Do you remember when you were young and your Mother took you on grocery shopping excursions? She looked for and chose those products with which she was familiar and purchased those she felt offered the taste and nutrition she was looking for. Products such as Kraft macaroni and cheese, Maxwell House Coffee, Heinz Ketchup, Kellogg’s Corn Flakes, and Jell-o gelatin were staples on her shopping list.  Today this is still partly true but to a lesser extent because times have changed and competition is much stronger and more sophisticated. 

Impacting Factors

Some contributing factors that have impacted brands today are:

  • private labeling
  • offering store brands at a discounted price
  • creating a difference from its competitors only to see these competitors develop similar claims until any differentiation has all but disappeared
  • outlets commanding optimum positions for their own products such as placing them at eye level and using end aisle displays
  • companies competing with themselves, producing the same product under different names and labels
  • the producing company’s philosophy and attitude, e.g., going “green”
  • a company supporting worthy causes on a regular basis.

Unique uses of Branding

One unique use of branding is the use of the brand on a product offered by a brand name store, for example, Paloma Picasso and Else Peretti jewelry designs and collections, many of which are sold through Tiffany & Company. In this case, each brand achieves a high degree of visibility and the product and the store work off each other.
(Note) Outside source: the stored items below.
Relaxed surfaces of IrSi (Pnma)

Miller indices refer to the conventional cell with roughly a = 5.6 Å, b = 3.2 Å, c = 6.3 Å. A slab's termination, or an adsorbate's site, needn't be the most stable one. Unless it was free, the lattice is the bulk crystal's, which may come from another functional.

A (011) slab with OH added as an adsorbate (1 H, 24 Ir, 1 O and 24 Si atoms), relaxed in r2SCAN with the first 24 atoms held:
50
Lattice="5.5415 7.0644 0 -5.5415 7.0644 0 0 0 21.8983" pbc="T T F"
Si -1.006 4.381 6.175
Si -1.765 7.913 6.175
Si 3.777 7.913 6.175
Si -1.006 11.446 6.175
Ir 0.036 2.345 6.742
Ir -2.806 5.877 6.742
Ir 2.735 5.877 6.742
Ir 0.036 9.409 6.742
Ir -0.074 6.41 6.977
Ir -2.696 9.942 6.977
Ir 2.845 9.942 6.977
Ir -0.074 13.474 6.977
Si 1.066 4.352 7.629
Si -3.837 7.885 7.629
Si 1.705 7.885 7.629
Si 1.066 11.417 7.629
Si -1.015 2.796 8.808
Si -1.756 6.328 8.808
Si 3.786 6.328 8.808
Si -1.015 9.86 8.808
Ir -0.017 0.779 9.651
Ir -2.753 4.311 9.651
Ir 2.788 4.311 9.651
Ir -0.017 7.843 9.651
Ir 0.014 4.798 9.721
Ir -2.785 8.33 9.742
Ir 2.759 8.34 9.738
Ir 0.014 11.867 9.732
Si 1.017 2.784 10.585
Si -3.78 6.313 10.576
Si 1.757 6.313 10.553
Si 1.008 9.842 10.581
Si -1.703 4.762 11.766
Si -1.026 8.317 11.82
Si 4.474 8.322 11.765
Si -1.707 11.843 11.773
Ir 0.081 6.241 12.322
Ir -2.843 9.793 12.41
Ir 2.677 9.784 12.38
Ir 0.08 13.322 12.38
Ir -2.724 6.778 12.634
Ir 2.795 6.812 12.594
Ir -0.036 10.318 12.619
Ir -0.031 3.247 12.653
Si 1.756 4.781 13.217
Si -4.522 8.275 13.203
Si 1.763 11.805 13.221
Si 1.017 8.271 13.458
O 0.862 8.123 15.09
H 0.654 8.931 15.567

A (011) slab with O2H added as an adsorbate (1 H, 24 Ir, 2 O and 24 Si atoms), relaxed in r2SCAN with the first 24 atoms held:
51
Lattice="5.5415 7.0644 0 -5.5415 7.0644 0 0 0 21.8983" pbc="T T F"
Si -1.006 4.381 6.175
Si -1.765 7.913 6.175
Si 3.777 7.913 6.175
Si -1.006 11.446 6.175
Ir 0.036 2.345 6.742
Ir -2.806 5.877 6.742
Ir 2.735 5.877 6.742
Ir 0.036 9.409 6.742
Ir -0.074 6.41 6.977
Ir -2.696 9.942 6.977
Ir 2.845 9.942 6.977
Ir -0.074 13.474 6.977
Si 1.066 4.352 7.629
Si -3.837 7.885 7.629
Si 1.705 7.885 7.629
Si 1.066 11.417 7.629
Si -1.015 2.796 8.808
Si -1.756 6.328 8.808
Si 3.786 6.328 8.808
Si -1.015 9.86 8.808
Ir -0.017 0.779 9.651
Ir -2.753 4.311 9.651
Ir 2.788 4.311 9.651
Ir -0.017 7.843 9.651
Ir 0.015 4.799 9.724
Ir -2.785 8.329 9.744
Ir 2.758 8.338 9.738
Ir 0.013 11.869 9.729
Si 1.018 2.784 10.588
Si -3.779 6.312 10.578
Si 1.76 6.312 10.558
Si 1.005 9.843 10.579
Si -1.699 4.759 11.764
Si -1.028 8.31 11.816
Si 4.477 8.315 11.766
Si -1.707 11.838 11.772
Ir 0.085 6.232 12.328
Ir -2.841 9.786 12.415
Ir 2.68 9.781 12.373
Ir 0.083 13.313 12.384
Ir -2.723 6.774 12.638
Ir 2.799 6.806 12.602
Ir -0.032 10.313 12.619
Ir -0.029 3.241 12.655
Si 1.76 4.773 13.221
Si -4.522 8.268 13.206
Si 1.77 11.798 13.221
Si 1.022 8.281 13.429
O 0.824 8.056 15.084
O 0.586 9.337 15.755
H -0.341 9.216 16.004

A (011) slab (12 Ir and 12 Si atoms), relaxed in RPBE:
24
Lattice="5.5958 0 0 0 7.1405 0 0 0 21.9854" pbc="T T F"
Si 3.816 0.921 7.421
Si 4.578 4.491 7.421
Ir 0.037 2.432 7.973
Ir 2.761 6.002 7.973
Ir 2.865 2.969 8.197
Ir 5.529 6.54 8.197
Si 1.721 0.891 8.897
Si 1.076 4.461 8.897
Si 4.562 2.827 10.071
Si 3.832 6.397 10.071
Ir 5.57 0.797 10.94
Ir 2.823 4.367 10.94
Ir 2.773 1.259 11.046
Ir 0.025 4.83 11.046
Si 1.034 2.799 11.915
Si 1.764 6.37 11.915
Si 4.519 1.165 13.089
Si 3.874 4.736 13.089
Ir 2.731 2.657 13.788
Ir 0.067 6.227 13.788
Ir 5.559 3.195 14.012
Ir 2.834 6.765 14.012
Si 1.018 1.135 14.564
Si 1.78 4.705 14.564

A (011) slab with H added as an adsorbate (1 H, 12 Ir and 12 Si atoms), relaxed in RPBE with the first 14 atoms held:
25
Lattice="5.5958 0 0 0 7.1405 0 0 0 21.9854" pbc="T T F"
Si 3.816 0.921 6.171
Si 4.578 4.491 6.171
Ir 0.037 2.432 6.723
Ir 2.761 6.002 6.723
Ir 2.865 2.969 6.947
Ir 5.529 6.54 6.947
Si 1.721 0.891 7.647
Si 1.076 4.461 7.647
Si 4.562 2.827 8.821
Si 3.832 6.397 8.821
Ir 5.57 0.797 9.69
Ir 2.823 4.367 9.69
Ir 2.773 1.259 9.796
Ir 0.025 4.83 9.796
Si 1.035 2.796 10.635
Si 1.783 6.373 10.627
Si 4.49 1.188 11.813
Si 3.846 4.77 11.82
Ir 2.725 2.689 12.516
Ir 5.552 3.244 12.708
Ir 5.542 6.286 12.688
Ir 2.753 6.79 12.763
Si 0.994 1.206 13.273
Si 1.764 4.723 13.305
H 5.116 6.236 14.224

A (011) slab with OH added as an adsorbate (1 H, 12 Ir, 1 O and 12 Si atoms), relaxed in RPBE with the first 14 atoms held:
26
Lattice="5.5958 0 0 0 7.1405 0 0 0 21.9854" pbc="T T F"
Si 3.816 0.921 6.171
Si 4.578 4.491 6.171
Ir 0.037 2.432 6.723
Ir 2.761 6.002 6.723
Ir 2.865 2.969 6.947
Ir 5.529 6.54 6.947
Si 1.721 0.891 7.647
Si 1.076 4.461 7.647
Si 4.562 2.827 8.821
Si 3.832 6.397 8.821
Ir 5.57 0.797 9.69
Ir 2.823 4.367 9.69
Ir 2.773 1.259 9.796
Ir 0.025 4.83 9.796
Si 1.762 6.375 10.632
Si 1.038 2.797 10.651
Si 3.879 4.794 11.839
Si 4.569 1.24 11.881
Ir 0.084 6.285 12.442
Ir 2.721 2.722 12.483
Ir 5.57 3.25 12.711
Ir 2.837 6.854 12.684
Si 1.782 4.789 13.301
Si 1.036 1.19 13.56
O 0.905 1.046 15.224
H 0.72 1.877 15.691

A (011) slab with O added as an adsorbate (24 Ir, 1 O and 24 Si atoms), relaxed in r2SCAN with the first 24 atoms held:
49
Lattice="5.5415 7.0644 0 -5.5415 7.0644 0 0 0 21.8983" pbc="T T F"
Si -1.006 4.381 6.175
Si -1.765 7.913 6.175
Si 3.777 7.913 6.175
Si -1.006 11.446 6.175
Ir 0.036 2.345 6.742
Ir -2.806 5.877 6.742
Ir 2.735 5.877 6.742
Ir 0.036 9.409 6.742
Ir -0.074 6.41 6.977
Ir -2.696 9.942 6.977
Ir 2.845 9.942 6.977
Ir -0.074 13.474 6.977
Si 1.066 4.352 7.629
Si -3.837 7.885 7.629
Si 1.705 7.885 7.629
Si 1.066 11.417 7.629
Si -1.015 2.796 8.808
Si -1.756 6.328 8.808
Si 3.786 6.328 8.808
Si -1.015 9.86 8.808
Ir -0.017 0.779 9.651
Ir -2.753 4.311 9.651
Ir 2.788 4.311 9.651
Ir -0.017 7.843 9.651
Ir 0.019 4.806 9.737
Ir -2.785 8.34 9.737
Ir 2.762 8.33 9.724
Ir 0.012 11.82 9.832
Si 1.012 2.788 10.573
Si -3.77 6.32 10.574
Si 1.755 6.326 10.59
Si 1.03 9.808 10.565
Si -1.042 8.361 11.747
Si -1.72 11.923 11.749
Si -1.68 4.831 11.76
Si 4.48 8.361 11.757
Ir 2.684 9.839 12.307
Ir 0.098 6.309 12.399
Ir -2.847 9.838 12.363
Ir 0.101 13.391 12.376
Ir -0.027 3.297 12.627
Ir -2.709 6.833 12.619
Ir 2.821 6.846 12.647
Ir -0.058 10.443 12.595
Si -3.741 4.795 13.237
Si 1.764 4.804 13.229
Si -4.525 8.325 13.219
Si 1.07 8.32 13.382
O 0.177 9.242 14.352

A (011) slab with O added as an adsorbate (24 Ir, 1 O and 24 Si atoms), relaxed in r2SCAN with the first 24 atoms held:
49
Lattice="5.5415 7.0644 0 -5.5415 7.0644 0 0 0 21.8983" pbc="T T F"
Si -1.006 4.381 6.175
Si -1.765 7.913 6.175
Si 3.777 7.913 6.175
Si -1.006 11.446 6.175
Ir 0.036 2.345 6.742
Ir -2.806 5.877 6.742
Ir 2.735 5.877 6.742
Ir 0.036 9.409 6.742
Ir -0.074 6.41 6.977
Ir -2.696 9.942 6.977
Ir 2.845 9.942 6.977
Ir -0.074 13.474 6.977
Si 1.066 4.352 7.629
Si -3.837 7.885 7.629
Si 1.705 7.885 7.629
Si 1.066 11.417 7.629
Si -1.015 2.796 8.808
Si -1.756 6.328 8.808
Si 3.786 6.328 8.808
Si -1.015 9.86 8.808
Ir -0.017 0.779 9.651
Ir -2.753 4.311 9.651
Ir 2.788 4.311 9.651
Ir -0.017 7.843 9.651
Ir 0.015 4.795 9.726
Ir -2.783 8.332 9.738
Ir 2.759 8.346 9.735
Ir 0.014 11.871 9.721
Si 1.759 6.314 10.549
Si 1.018 2.783 10.595
Si -3.775 6.311 10.576
Si 0.999 9.846 10.598
Si -1.697 4.73 11.766
Si -1.006 8.302 11.827
Si 4.473 8.301 11.767
Si -1.697 11.825 11.77
Ir 0.077 6.218 12.317
Ir -2.841 9.77 12.406
Ir 2.674 9.764 12.378
Ir 0.094 13.301 12.376
Ir -2.713 6.752 12.632
Ir 2.79 6.781 12.579
Ir -0.041 10.3 12.639
Ir -0.024 3.22 12.674
Si 1.765 4.76 13.232
Si -4.512 8.248 13.21
Si 1.764 11.781 13.231
Si 1.058 8.265 13.572
O 0.801 8.003 15.074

Two popular promotional programs are:

  • offering cross products such as two items that complement each other, either from the same company or from competing companies, e.g. peanut butter and jelly (Skippy and Smucker’s) help increase the sales for both items.
  • the use of self-liquidating premiums. This is a product or premium that the buyer can obtain for a small fee that covers the cost of the premium. Many companies offer their items for premium use under certain terms. It is best to check with the individual manufacturer.